According to Labelle, there are no more than 10⁵⁰ distinct board positions.

give each piece a name or a numver, you'll have 32 different pieces on the board.

you can put the first piece on  one of the 64 squares, the second in one of the remainng 63 squares etc

the result is

64*63*62*...33*32

=64!/31!

1.27e89/8e33= 1.58e55

but i'm not considering pawn promotion and as already told i'm counsidering each pawn different from another.

I had some fun with this on Chess.com:

"Is Chess Infinite?"

- Zug

You're also only considering using ALL 32 pieces. What about positions with fewer than 32 pieces?

you are right

so a better solution is sum of all combination with 32 pieces + 32 *sum of all combination with 31 pieces + 32^2 *sum of allcombination with 30 pieces etc.. +32^31 sumof all combination with 1 pieces

wow

64!/32! +32 *64!/33!+ 32^2*64/34!+.. +32^31*64!

= 64!/32!* (1+32/33+32^2/(33*34) + 32^3/(33*34*35)+....+ 32^31/(33*34*35*...*64))

=4.8e53*(1+0.97+0.91+0,83+0.74+0.65+0,57+...)

=(circa) 5e54

I hope

the number is far from perfect.. but it's near other approximation

I think I understand... but could you figure it out without considering each pawn different from each other (and the other pieces)?

i've seen it written in some chess books, and some chess blogs (the questions arise thus - "with all of the top players, isnt it just now a matter of memory?") ...that after about move 8, the positions grow so rapidly that by the middle game the possibilities outnumber the atoms in the universe

Zug's article is a very fun read, however some quick research shows 10^50 as a lower bound on the state-space complexity of chess, aka the number of legal positions.

The game tree complexity is indeed Shannon's number, 10^120 which is all possible positons.

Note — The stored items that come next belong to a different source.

Relaxed structures from a DFT study of SiMe2(NMe2)2 adsorbed on Si0.5Ge0.5(100), with OH on each dimer's Si and H on its Ge, on alternate sides of the row

They can include metastable forms and reference structures, such as a clean host or a free molecule. Learned potentials proposed many of the starting structures, and made any amorphous part.

A slab (C6Ge28H42N2O4Si29), relaxed in r2SCAN+rVV10 with the first 32 atoms held:
111
Lattice="11.0667 0 0 0 11.0667 0 0 0 32" pbc="T T F"
H 3.598 0.842 5.015
H 9.121 0.841 5.006
H 4.704 1.916 5.021
H 10.257 1.954 5.036
H 0.807 3.582 5.037
H 6.372 3.599 5.017
H 1.93 4.685 5.029
H 7.483 4.721 5.046
H 9.133 6.326 5.044
H 3.584 6.371 5
H 4.724 7.489 5.036
H 10.237 7.505 5.044
H 0.831 9.102 5.049
H 6.342 9.119 5.042
H 1.928 10.234 5.017
H 7.467 10.225 5.018
Ge 2.767 0 5.959
Ge 8.3 0 5.959
Si 0 2.767 5.959
Ge 5.533 2.767 5.959
Ge 2.767 5.533 5.959
Si 8.3 5.533 5.959
Si 0 8.3 5.959
Si 5.533 8.3 5.959
Si 1.383 1.383 7.343
Ge 6.917 1.383 7.343
Si 4.15 4.15 7.343
Ge 9.683 4.15 7.343
Si 1.383 6.917 7.343
Si 6.917 6.917 7.343
Ge 4.15 9.683 7.343
Ge 9.683 9.683 7.343
Si 2.724 2.808 8.675
Si 0.051 5.516 8.699
Ge 5.538 5.528 8.724
Ge 2.755 8.273 8.74
Si 8.257 8.306 8.688
Si 5.547 11.053 8.714
Ge -0.001 0.043 8.763
Ge 8.331 2.738 8.787
Ge 4.121 1.393 9.992
Ge 9.668 6.904 9.983
Si 1.365 4.132 10.129
Si 6.936 4.156 10.069
Si 1.399 9.695 10.057
Si 9.712 1.396 10.227
Ge 4.162 6.914 10.218
Ge 6.904 9.674 10.163
Ge 5.532 2.779 11.394
Si 8.295 5.539 11.352
Ge 11.05 8.326 11.373
Si 2.777 11.049 11.352
Si 0.03 2.771 11.566
Ge 2.729 5.487 11.614
Si 5.54 8.307 11.624
Ge 8.332 11.064 11.638
Si 1.443 1.283 12.79
Si 6.992 6.842 12.81
Si 4.091 9.765 12.839
Ge 9.645 4.24 12.861
Ge 1.291 6.98 12.932
Si 9.761 9.608 12.919
Ge 6.83 1.432 12.962
Ge 4.228 4.103 12.979
Si 4.979 0.455 14.136
Ge 3.236 2.174 14.117
Si 6.075 5.129 14.145
Ge 8.78 7.775 14.118
Ge 2.256 8.888 14.112
Si 0.486 10.606 14.068
Ge 7.773 3.34 14.16
Si 10.528 6.056 14.159
H 8.34 8.147 15.544
H 2.75 2.47 15.555
H 8.201 2.992 15.601
O 5.764 5.766 15.61
H 2.639 8.554 15.566
O 0.024 11.066 15.598
O 5.263 0.075 15.733
O 10.857 5.661 15.735
H 5.875 10.417 15.894
H 0.715 5.53 15.968
H 0.632 0.582 16.06
H 3.144 5.771 16.317
H 5.641 5.211 16.456
H 5.961 2.7 16.924
H 4.528 7.633 16.86
H 4.234 2.955 17.166
H 2.351 4.435 17.17
C 2.771 5.437 17.29
C 5.214 3.089 17.623
H 1.973 6.111 17.614
H 5.99 8.166 17.685
C 4.909 7.999 17.812
H 7.554 4.3 17.851
N 5.463 4.504 17.902
H 4.439 8.967 18.025
H 5.259 2.473 18.532
C 6.779 4.699 18.511
Si 4.125 5.451 18.577
H 6.969 5.763 18.651
N 4.64 7.053 18.882
H 6.868 4.192 19.483
H 3.107 3.68 19.945
H 6.231 7.659 20.147
C 3.54 4.66 20.162
C 5.14 7.514 20.16
H 4.688 8.477 20.426
H 2.77 5.259 20.653
H 4.351 4.502 20.876
H 4.905 6.804 20.952

A slab (C6Ge28H42N2O4Si29), relaxed in r2SCAN+rVV10 with the first 32 atoms held:
111
Lattice="11.0667 0 0 0 11.0667 0 0 0 32" pbc="T T F"
H 3.598 0.842 5.015
H 9.121 0.841 5.006
H 4.704 1.916 5.021
H 10.257 1.954 5.036
H 0.807 3.582 5.037
H 6.372 3.599 5.017
H 1.93 4.685 5.029
H 7.483 4.721 5.046
H 9.133 6.326 5.044
H 3.584 6.371 5
H 4.724 7.489 5.036
H 10.237 7.505 5.044
H 0.831 9.102 5.049
H 6.342 9.119 5.042
H 1.928 10.234 5.017
H 7.467 10.225 5.018
Ge 2.767 0 5.959
Ge 8.3 0 5.959
Si 0 2.767 5.959
Ge 5.533 2.767 5.959
Ge 2.767 5.533 5.959
Si 8.3 5.533 5.959
Si 0 8.3 5.959
Si 5.533 8.3 5.959
Si 1.383 1.383 7.343
Ge 6.917 1.383 7.343
Si 4.15 4.15 7.343
Ge 9.683 4.15 7.343
Si 1.383 6.917 7.343
Si 6.917 6.917 7.343
Ge 4.15 9.683 7.343
Ge 9.683 9.683 7.343
Si 2.721 2.813 8.673
Si 0.047 5.518 8.704
Ge 5.531 5.531 8.718
Ge 2.753 8.277 8.744
Si 8.26 8.306 8.688
Si 5.546 11.052 8.715
Ge 0.003 0.036 8.763
Ge 8.333 2.737 8.786
Ge 4.112 1.394 9.985
Ge 9.665 6.907 9.994
Si 1.365 4.134 10.133
Si 6.929 4.16 10.055
Si 1.394 9.688 10.071
Si 9.719 1.392 10.222
Ge 4.16 6.914 10.219
Ge 6.908 9.672 10.162
Si 8.272 5.541 11.348
Ge 5.532 2.78 11.374
Ge 11.058 8.309 11.401
Si 2.766 11.063 11.355
Si 0.032 2.767 11.565
Ge 2.72 5.498 11.622
Si 5.541 8.306 11.621
Ge 8.344 11.06 11.631
Si 1.444 1.295 12.817
Ge 9.632 4.238 12.826
Si 6.984 6.846 12.831
Si 4.091 9.771 12.812
Ge 6.837 1.437 12.931
Si 9.764 9.608 12.928
Ge 4.213 4.086 12.955
Ge 1.287 6.96 12.984
Si 5.011 0.431 14.103
Ge 3.268 2.164 14.129
Ge 7.775 3.34 14.143
Si 6.046 5.096 14.117
Ge 8.801 7.764 14.121
Ge 2.277 8.899 14.102
Si 0.493 10.601 14.081
Si 10.511 5.993 14.185
H 2.733 8.627 15.545
H 2.844 2.493 15.577
H 8.177 2.994 15.592
O 5.587 5.558 15.65
H 8.348 8.128 15.551
O 0.045 11.02 15.627
O 5.386 10.95 15.629
O 10.721 5.38 15.67
H 0.556 0.657 16.04
H 6.113 6.26 16.044
H 6.014 0.419 16.121
H 2.617 6.336 16.202
H 0.245 5.725 16.438
H 0.497 2.688 16.543
H 0.91 8.057 16.848
H 2.684 4.832 17.123
C 2.489 5.903 17.198
H 10.139 3.356 17.311
C 11.039 2.776 17.509
N 1.124 6.131 17.682
H 10.736 1.774 17.839
C 0.826 7.558 17.818
H 3.243 6.354 17.857
H 2.615 2.465 17.955
H 9.308 5.462 18.182
H 10.873 7.698 18.176
N 0.802 3.414 18.512
H 1.516 8.061 18.509
C 1.976 2.632 18.836
Si 0.558 5.047 18.966
H 1.689 1.646 19.222
C 9.803 5.394 19.153
H 2.578 3.127 19.597
H 9.327 4.593 19.722
H 9.622 6.329 19.686
H 2.584 5.345 20.394
C 1.503 5.406 20.534
H 1.278 6.42 20.873
H 1.229 4.72 21.338

A slab (C6Ge28H42N2O4Si29), relaxed in r2SCAN+rVV10 with the first 32 atoms held:
111
Lattice="11.0667 0 0 0 11.0667 0 0 0 32" pbc="T T F"
H 3.598 0.842 5.015
H 9.121 0.841 5.006
H 4.704 1.916 5.021
H 10.257 1.954 5.036
H 0.807 3.582 5.037
H 6.372 3.599 5.017
H 1.93 4.685 5.029
H 7.483 4.721 5.046
H 9.133 6.326 5.044
H 3.584 6.371 5
H 4.724 7.489 5.036
H 10.237 7.505 5.044
H 0.831 9.102 5.049
H 6.342 9.119 5.042
H 1.928 10.234 5.017
H 7.467 10.225 5.018
Ge 2.767 0 5.959
Ge 8.3 0 5.959
Si 0 2.767 5.959
Ge 5.533 2.767 5.959
Ge 2.767 5.533 5.959
Si 8.3 5.533 5.959
Si 0 8.3 5.959
Si 5.533 8.3 5.959
Si 1.383 1.383 7.343
Ge 6.917 1.383 7.343
Si 4.15 4.15 7.343
Ge 9.683 4.15 7.343
Si 1.383 6.917 7.343
Si 6.917 6.917 7.343
Ge 4.15 9.683 7.343
Ge 9.683 9.683 7.343
Si 2.72 2.808 8.675
Si 0.046 5.514 8.703
Ge 5.541 5.529 8.722
Ge 2.756 8.277 8.74
Si 8.257 8.303 8.688
Si 5.545 11.05 8.715
Ge 0.001 0.045 8.76
Ge 8.336 2.739 8.786
Ge 4.111 1.385 9.989
Ge 9.659 6.899 9.99
Si 1.36 4.127 10.133
Si 6.945 4.162 10.067
Si 1.399 9.701 10.055
Si 9.722 1.402 10.227
Ge 4.165 6.914 10.214
Ge 6.904 9.669 10.164
Ge 5.533 2.778 11.364
Si 8.291 5.536 11.379
Ge 11.055 8.324 11.358
Si 2.765 11.054 11.368
Si 0.031 2.77 11.588
Ge 2.723 5.493 11.602
Si 5.539 8.3 11.629
Ge 8.344 11.062 11.621
Si 1.445 1.287 12.832
Si 6.981 6.84 12.845
Si 4.084 9.755 12.835
Ge 6.833 1.43 12.92
Ge 4.214 4.084 12.941
Ge 9.66 4.254 12.894
Ge 1.283 6.98 12.917
Si 9.768 9.605 12.898
Si 5.013 0.427 14.103
Ge 3.276 2.163 14.125
Ge 7.774 3.32 14.149
Si 6.056 5.071 14.124
Ge 8.792 7.785 14.112
Ge 2.257 8.872 14.113
Si 0.48 10.585 14.08
Si 10.56 6.072 14.202
H 8.334 8.208 15.519
H 2.886 2.494 15.578
H 8.149 2.952 15.6
H 2.656 8.522 15.561
O 5.392 10.953 15.629
O 11.043 10.987 15.612
O 5.718 5.457 15.709
O 0.006 5.722 15.704
H 5.055 6.141 15.842
H 5.989 0.444 16.135
H 0.512 0.566 16.083
H 0.035 2.728 16.134
H 10.491 5.756 16.542
H 7.971 6.103 16.83
H 1.196 3.762 16.948
C 0.535 2.91 17.097
H 1.165 2.038 17.339
H 9.158 1.837 17.446
H 8.238 4.468 17.434
H 9.461 7.893 17.534
C 8.329 5.526 17.686
N 9.726 5.855 17.978
N 10.648 3.156 18.158
H 1.655 5.718 18.268
C 9.867 7.269 18.334
C 9.739 2.048 18.355
H 7.664 5.743 18.533
H 10.918 7.525 18.456
H 10.289 1.129 18.605
Si 10.584 4.663 18.968
H 9.043 2.253 19.167
C 1.236 5.343 19.205
H 9.331 7.521 19.26
H 1.9 4.563 19.583
H 1.247 6.165 19.924
H 8.643 4.158 20.459
C 9.686 4.453 20.591
H 9.685 5.399 21.138
H 10.168 3.705 21.223

A slab (C6Ge28H42N2O4Si29), relaxed in r2SCAN+rVV10 with the first 32 atoms held:
111
Lattice="11.0667 0 0 0 11.0667 0 0 0 32" pbc="T T F"
H 3.598 0.842 5.015
H 9.121 0.841 5.006
H 4.704 1.916 5.021
H 10.257 1.954 5.036
H 0.807 3.582 5.037
H 6.372 3.599 5.017
H 1.93 4.685 5.029
H 7.483 4.721 5.046
H 9.133 6.326 5.044
H 3.584 6.371 5
H 4.724 7.489 5.036
H 10.237 7.505 5.044
H 0.831 9.102 5.049
H 6.342 9.119 5.042
H 1.928 10.234 5.017
H 7.467 10.225 5.018
Ge 2.767 0 5.959
Ge 8.3 0 5.959
Si 0 2.767 5.959
Ge 5.533 2.767 5.959
Ge 2.767 5.533 5.959
Si 8.3 5.533 5.959
Si 0 8.3 5.959
Si 5.533 8.3 5.959
Si 1.383 1.383 7.343
Ge 6.917 1.383 7.343
Si 4.15 4.15 7.343
Ge 9.683 4.15 7.343
Si 1.383 6.917 7.343
Si 6.917 6.917 7.343
Ge 4.15 9.683 7.343
Ge 9.683 9.683 7.343
Si 2.727 2.808 8.675
Si 0.048 5.517 8.704
Ge 5.541 5.522 8.722
Ge 2.756 8.273 8.741
Si 8.257 8.308 8.688
Si 5.547 11.053 8.716
Ge 11.062 0.043 8.757
Ge 8.333 2.737 8.789
Ge 4.122 1.394 9.994
Ge 9.661 6.907 9.988
Si 1.392 9.698 10.048
Si 1.369 4.131 10.13
Si 6.933 4.147 10.075
Si 9.715 1.393 10.228
Ge 4.17 6.91 10.212
Ge 6.91 9.676 10.168
Si 2.762 11.056 11.342
Ge 5.541 2.764 11.408
Si 8.282 5.54 11.357
Ge 11.052 8.33 11.371
Ge 8.336 0.002 11.648
Si 0.039 2.761 11.566
Ge 2.739 5.486 11.609
Si 5.54 8.306 11.62
Si 1.458 1.292 12.809
Ge 9.641 4.227 12.841
Si 6.983 6.845 12.832
Si 4.084 9.771 12.8
Ge 1.304 6.982 12.915
Si 9.773 9.616 12.925
Ge 6.83 1.416 12.992
Ge 4.214 4.081 12.977
Ge 3.268 2.151 14.147
Si 6.049 5.105 14.134
Si 10.554 6.021 14.12
Ge 8.817 7.756 14.097
Ge 2.276 8.884 14.101
Si 0.506 10.603 14.076
Si 4.99 0.391 14.156
Ge 7.778 3.349 14.156
H 8.402 8.087 15.543
H 2.678 8.533 15.548
H 2.804 2.482 15.584
H 8.229 3.059 15.599
O 5.226 10.811 15.626
O 0.063 11.058 15.618
O 10.915 5.508 15.659
O 5.609 5.561 15.67
H 0.63 0.653 16.025
H 8.296 0.66 16.133
H 0.512 6.021 16.126
H 6.075 6.312 16.053
H 5.885 0.009 16.367
H 8.341 10.059 16.702
H 5.756 8.591 16.753
C 8.19 0.025 17.018
H 6.747 2.255 17.203
H 7.234 8.011 17.542
N 6.86 0.193 17.611
H 3.781 9.789 17.557
H 8.993 0.294 17.716
C 6.233 8.412 17.721
C 6.642 1.571 18.051
H 3.246 0.278 18.187
H 5.659 7.658 18.265
H 5.633 1.678 18.451
C 3.58 10.337 18.477
Si 6.311 9.987 18.718
H 7.362 1.882 18.82
H 2.748 9.848 19
N 4.758 10.383 19.323
H 8.482 9.481 19.747
C 7.521 9.833 20.131
H 4.233 1.075 20.388
C 4.525 0.029 20.561
H 7.704 10.785 20.635
H 7.18 9.115 20.879
H 3.716 10.623 21.132
H 5.418 0.028 21.186

A slab (Ge28H24O4Si28), relaxed in r2SCAN+rVV10 with the first 32 atoms held:
84
Lattice="11.0667 0 0 0 11.0667 0 0 0 28" pbc="T T F"
H 3.598 0.842 5.015
H 9.121 0.841 5.006
H 4.704 1.916 5.021
H 10.257 1.954 5.036
H 0.807 3.582 5.037
H 6.372 3.599 5.017
H 1.93 4.685 5.029
H 7.483 4.721 5.046
H 9.133 6.326 5.044
H 3.584 6.371 5
H 4.724 7.489 5.036
H 10.237 7.505 5.044
H 0.831 9.102 5.049
H 6.342 9.119 5.042
H 1.928 10.234 5.017
H 7.467 10.225 5.018
Ge 2.767 0 5.959
Ge 8.3 0 5.959
Si 0 2.767 5.959
Ge 5.533 2.767 5.959
Ge 2.767 5.533 5.959
Si 8.3 5.533 5.959
Si 0 8.3 5.959
Si 5.533 8.3 5.959
Si 1.383 1.383 7.343
Ge 6.917 1.383 7.343
Si 4.15 4.15 7.343
Ge 9.683 4.15 7.343
Si 1.383 6.917 7.343
Si 6.917 6.917 7.343
Ge 4.15 9.683 7.343
Ge 9.683 9.683 7.343
Si 2.723 2.809 8.674
Si 0.047 5.517 8.702
Ge 5.537 5.529 8.722
Ge 2.755 8.276 8.741
Si 8.257 8.305 8.688
Si 5.547 11.05 8.714
Ge 0 0.042 8.761
Ge 8.333 2.739 8.787
Ge 4.116 1.389 9.988
Ge 9.662 6.904 9.99
Si 1.364 4.131 10.129
Si 6.936 4.159 10.065
Si 1.398 9.697 10.059
Si 9.716 1.396 10.226
Ge 4.164 6.915 10.218
Ge 6.905 9.67 10.165
Ge 5.538 2.772 11.378
Si 8.283 5.541 11.363
Ge 11.054 8.323 11.374
Si 2.772 11.055 11.359
Si 0.034 2.768 11.569
Ge 2.725 5.492 11.609
Si 5.537 8.307 11.63
Ge 8.337 11.062 11.632
Si 1.446 1.288 12.81
Si 6.987 6.849 12.839
Si 4.087 9.767 12.838
Ge 6.832 1.426 12.948
Ge 9.643 4.237 12.857
Ge 1.29 6.978 12.938
Si 9.769 9.612 12.914
Ge 4.225 4.093 12.951
Si 4.984 0.456 14.13
Ge 3.251 2.18 14.125
Si 6.07 5.096 14.124
Ge 8.788 7.791 14.126
Ge 2.264 8.881 14.118
Si 0.493 10.597 14.079
Ge 7.777 3.324 14.154
Si 10.514 6.06 14.156
H 2.821 2.51 15.572
H 8.179 2.992 15.602
O 5.728 5.672 15.642
H 8.361 8.161 15.554
H 2.663 8.546 15.566
O 0.006 11.031 15.605
O 5.267 0.094 15.724
O 10.8 5.7 15.748
H 0.369 5.004 15.932
H 5.874 10.44 15.912
H 0.679 0.332 16.185
H 5.485 5.027 16.31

Note that Go's game tree complexity is somewhere in the neighborhood of 10^360, which is fantastically larger, though this could possibly be due to the average Go game length being nearly twice that of a chess game. (80 vs. 150)

Way over my head .

You are on about permutations?

If so, one can not calculate untill a given place of stay!

But these numbers include boards with more pieces then there really are (like 64 Black Kings).

my math skills are good, but I'm not the best with combinatoric math.  :)

yes, but in all fairness there really are only 12 pieces, since all but king and queen have another.

Only 12 distinct pieces - but it's better to use the number 13 in calculations, so that empty squares are included.

but why? if the pawns could promote..

There are a maximum of 32 pieces on a chessboard, and a minimum of two pieces. When counting board positions, you also have to take into account that a square may be unoccupied.

Many board positions are duplicates, since the pieces are duplicated. In order to count DISTINCT positions, one uses the count of distinct pieces (i.e. 12 + empty). Promotions don't alter the number of distinct pieces. In mathematical terms, we would be counting combinations.

To count all board positions, including duplicates, one counts the pieces including duplicates (i.e. 32 + empty). In mathematical terms, we would be counting permutations.

I took out my wooden set and board and have started on the problem. will post the answer as soon as I finish.

PS. Admin- can u pls. extend my vacation time for me to complete this, thanks.

Under those stipulations the problem isn't all that hard. For all 32 pieces it is 63!/(32!*8!*8!)=4.63*10^42 unless I've made a mistake in the calculations. The rest will take a little longer to work out but I'm working on it. My number is lower than the others as I've took into account that all pieces aren't different.

PS: 63 is not a typo.